Near misses and speed pour fuel on it

Two features make the illusion especially potent in active trading, and both are strongest in fast, frequent trading. The near-miss factor: a trade that almost worked, stopped out by a tick before the move you predicted, feels like a near win, and near wins are more motivating than clear losses, the same mechanism that keeps gamblers feeding slot machines on outcomes that just missed. The rapidity factor: the faster the feedback, the more potent the engagement, because quick outcomes deliver the reward loop again and again in a short time. Day trading maximizes both, a stream of near misses arriving fast, which is why it is the most psychologically addictive and least systematically profitable way to trade. The structure that feels most engaging is the structure most engineered to exploit the illusion of control.

This connects the behavioral flaw to a concrete warning from "Near Misses and Revenge Trading": the trading styles that feel the most alive, that give the strongest sense of being in control, in the action, on top of every tick, are the styles where the illusion is doing the most work and the edge is doing the least. The engagement is the product being sold to you, and you are paying for it in costs and overtrading.

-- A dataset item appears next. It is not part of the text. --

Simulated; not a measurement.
{"formula": "V5FeIr4", "space_group": "P4/mmm", "property": "electric field gradients and quadrupole couplings", "method": {"name": "r²SCAN", "program": "our DFT code", "known_error": "In our tests on 74 crystals, none a known magnet or with a U, 83 quadrupole couplings lay typically 10% from the measured ones, but small ones can be far off, and in four salts with nearly degenerate d orbitals Fe's Mössbauer splittings were mostly 1.6 to 3 times too large."}, "notes": ["The gradients are for atoms at rest. Vzz is the tensor's principal value of largest size. A coupling is the size of eQVzz/h, for the isotope's tabulated quadrupole moment Q (Stone, IAEA, INDC(NDS)-0833, 2021). A site's number counts its element's sites in the structure's order. The gradients are calculated with harder PAW data than usual, which can change the gradients at elements other than Ir by about a tenth.", "Spin–orbit coupling is left out, which can move the gradients at and beside Ir. In our tests it moved some heavy elements' by next to nothing, and Bi's in Bi₂Se₃ by over half.", "The gradients are those of the magnetic state, whose order, uneven filling of the orbitals or slight distortion can give a site a gradient or an asymmetry that the structure's symmetry forbids. Where it makes a site's atoms differ, the largest is given. An NQR line leaves out the hyperfine field of that order, which would split it.", "The remaining notes are on the crystal's structure and ground state.", "r²SCAN puts the magnetic metals Cr, Fe and Co too low in energy beside many of their compounds, so one that has been made can seem unstable, most of all where that element is among its competing phases.", "r²SCAN can give a metal moments that are too large, or that the real one lacks, and can choose the wrong order."], "caution": "Some of these results are doubtful; see the notes after them.", "values": {"sites": {"V1": {"Vzz_1e21_V_per_m2": 0.63, "asymmetry": 0.0, "isotope": "51V", "quadrupole_coupling_size_MHz": 0.791, "highest_NQR_line_MHz": 0.17}, "V2": {"Vzz_1e21_V_per_m2": 1.05, "asymmetry": 0.0, "isotope": "51V", "quadrupole_coupling_size_MHz": 1.32, "highest_NQR_line_MHz": 0.283}, "V3": {"Vzz_1e21_V_per_m2": 1.07, "asymmetry": 0.0, "isotope": "51V", "quadrupole_coupling_size_MHz": 1.34, "highest_NQR_line_MHz": 0.288}, "Fe": {"Vzz_1e21_V_per_m2": 1.57, "asymmetry": 0.0}}}, "structure": {"cell": {"a": 2.771, "c": 17.418}, "sites": [["V", "1a", 0, 0, 0], ["V", "2g", 0, 0, 0.2069], ["V", "2g", 0, 0, 0.4118], ["Fe", "1d", 0.5, 0.5, 0.5], ["Ir", "2h", 0.5, 0.5, 0.1021], ["Ir", "2h", 0.5, 0.5, 0.3123]], "relaxed_in": "r²SCAN", "starting_structure": "a calculated one from the Alexandria database"}, "ground_state": {"method": "r²SCAN", "program": "our DFT code", "energy_above_hull_meV_per_atom": 107, "magnetic_order": "ferrimagnetic", "kind_of_order_is_decided_in_this_method": false}, "notes_on_the_results": {"notes": ["By Löwdin's projections, Ir1's d orbitals hold 7.95 electrons, and dxy + dx²−y² − (dxz + dyz)/2 − dz² is −0.05, with z along the axis of Vzz; Ir2's d orbitals hold 7.94 electrons, and dxy + dx²−y² − (dxz + dyz)/2 − dz² is −0.01, with z along the axis of Vzz. These counts move charge from anions to cations, so they compare only between sites with like neighbours, and to about 0.03 electron. A positive imbalance makes Vzz more positive, but uneven p orbitals, which aren't counted, often outweigh it.", "The gradient at Ir1 and Ir2 is less sure than the known error says. In our repeats of gradients over 0.3 × 10²¹ V/m² that passed our other checks, our DFT code's and VASP's sizes differed by over a quarter at 17 of 48 sites of Ni and 12 of 44 of Ir, against 4% of all others.", "At V1, V2, V3 and Fe, a coarser mesh of k-points may change the gradient by up to a quarter, or by 0.04 × 10²¹ V/m² where it is small.", "The remaining notes are on the crystal's structure and ground state.", "The magnetic order is undecided, since the lowest states are too close to rank with confidence."]}, "run_times": {"this_property": ["Our DFT code, r²SCAN single point with electric field gradients, 2 runs (10 atoms, spin-polarised, 800 eV cutoff): 2.4 min (1,536 k-points) and 3.8 min (2,904 k-points) on 16 vCPUs (AMD EPYC).", "Our DFT code, r²SCAN single point (10 atoms, 676 k-points, spin-polarised): 1.7 min on 4 vCPUs (AMD EPYC).", "Together these used 1.8 vCPU-hours."]}}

Systematic trading removes the illusion, which is why people hate it

The honest reason many people cannot stick to systematic trading is that it strips the illusion of control away, and they miss it. A rule-based system makes the decisions, executes on its own logic, and gives you nothing to do in the moment, no entry to time by feel, no position to nurse, no click that feels like agency. The feeling of control that active trading manufactured is simply absent, and its absence feels like boredom, helplessness, even anxiety, the sense that you should be doing something. That void is the subject of "Why Systematic Trading Feels Emotionally Unsatisfying", and it is the single biggest reason traders abandon working systems to go back to losing discretionary trading: not because the system failed, but because it deprived them of the feeling they were really trading for. Recognizing that the feeling of control was always an illusion is the first step to not needing it, and to letting the rule do the part you were never actually controlling anyway.

Visualizing the illusion

KEY POINTS

  • Active trading feels like control, but the part you control (the click) is trivial and the part that decides the outcome (whether the market moves your way) you do not control at all.
  • The brain manufactures a sense of control from actions that do not change the odds, like rolling dice harder or picking lottery numbers. Active trading is the same illusion with money attached.
  • The feeling is rewarding on its own, independent of P&L. Trading engages the brain's reward system the way any sense of control does, so you get paid in the feeling of control while losing the actual currency to costs and bad timing.
  • Two features amplify the illusion: the near-miss factor (an almost-win is more motivating than a clear loss) and the rapidity factor (faster feedback fires the reward loop more often). Day trading maximizes both.
  • The styles that feel most alive and in-control are where the illusion does the most work and the edge does the least. The engagement is the product being sold to you.
  • Systematic trading removes the illusion, leaving nothing to do in the moment, which feels like boredom or anxiety. That void, not system failure, is the biggest reason traders abandon working systems.